I’ve had my eye on this book for a long, long time. As early as high school, I’d noticed this cover on the shelves at my local Barnes & Noble, the grim visage of a Roman legionnaire staring out at me. It was enough to make this amateur ancient historian’s knees week: a history of every individual Roman legion? Sign me up! Other things always seemed more pressing, however, especially considering Legions of Rome’s price tag, but I finally nabbed it this past summer and eagerly devoured it, page by oversized page. In so doing, I discovered a book that was both more than and exactly what I’d expected.
Legions of Rome is a book unlike any other I’ve before encountered. While its first section is a fairly standard overview of Roman arms, armor, organization, and practices, and its final third a slightly-more-detailed recounting of the campaigns of the high Imperial era, its middle section is what you come for: the history of every individual Imperial legion, complete with date of founding, shield art, astrological sign, famous commanders; you name it, if we can verify it in the sources, it’s in there. The Roman legions after the Marian Reforms of the first century BC constituted arguably the first professional army in history, and it shows in these treatments. One is put in mind of reading the more extensive unit histories of Civil War or First World War regiments, and while in this case we don’t have the words of the soldiers themselves, you can easily imagine the pride or ignominy each legion’s record would have inspired in its members and its enemies.
More impressive to me than these unit histories, however, was Dando-Collins’ insight into serious ancient historiography. As alluded to above, Legions of Rome dispels the myth many of its readers, myself included, likely held: that all Roman legionnaire shields sported the twin thunderbolts of the god Jupiter. In fact, these were solely the domain of the Preatorian Guard, but modern authors took it as ubiquitous due to its use on Trajan’s Column (for which Praetorians served as sculpture models). Other fascinating debates include the origins of part of the legions’ numbering system and the fate of the IX Hispana Legion in the north of Britain. This is the kind of history one usually does not encounter in such popular military history, but unfortunately, Dando-Collins attempts to go even further only pull him back in line with his less-than-academic focus. In an audacious bit of logic, Legions of Rome claims that the health of the Empire mirrored the health of its legions, and that Constantine’s Late Antique reforms not only rendered the legions unrecognizable from their Imperial predecessors but also irreversibly compromised their integrity, leading to the ultimate doom of Rome. This claim is something more at home in the historiography of decades or even a century ago. It fails to account for the demographic, social, and economic factors that made those reforms necessary, looking at history with the tunnel vision only old-style military historians can.
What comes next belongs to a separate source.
Relaxed structures from a DFT study of gaseous ZnMe2(NH3); name: amminedimethylzinc

They can include metastable forms and fragments. An ion may have rearranged or come apart. Learned potentials proposed many of the starting structures.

Despite some of its erroneous preoccupations, Legions of Rome is on the whole engaging reading for students of the ancient world and military history more generally. It may not say anything particularly new or groundbreaking about its subject matter, but it will certainly illuminate details of Roman history seldom found elsewhere, and perhaps show you a glimpse of the similarities between that bygone empire and our own time.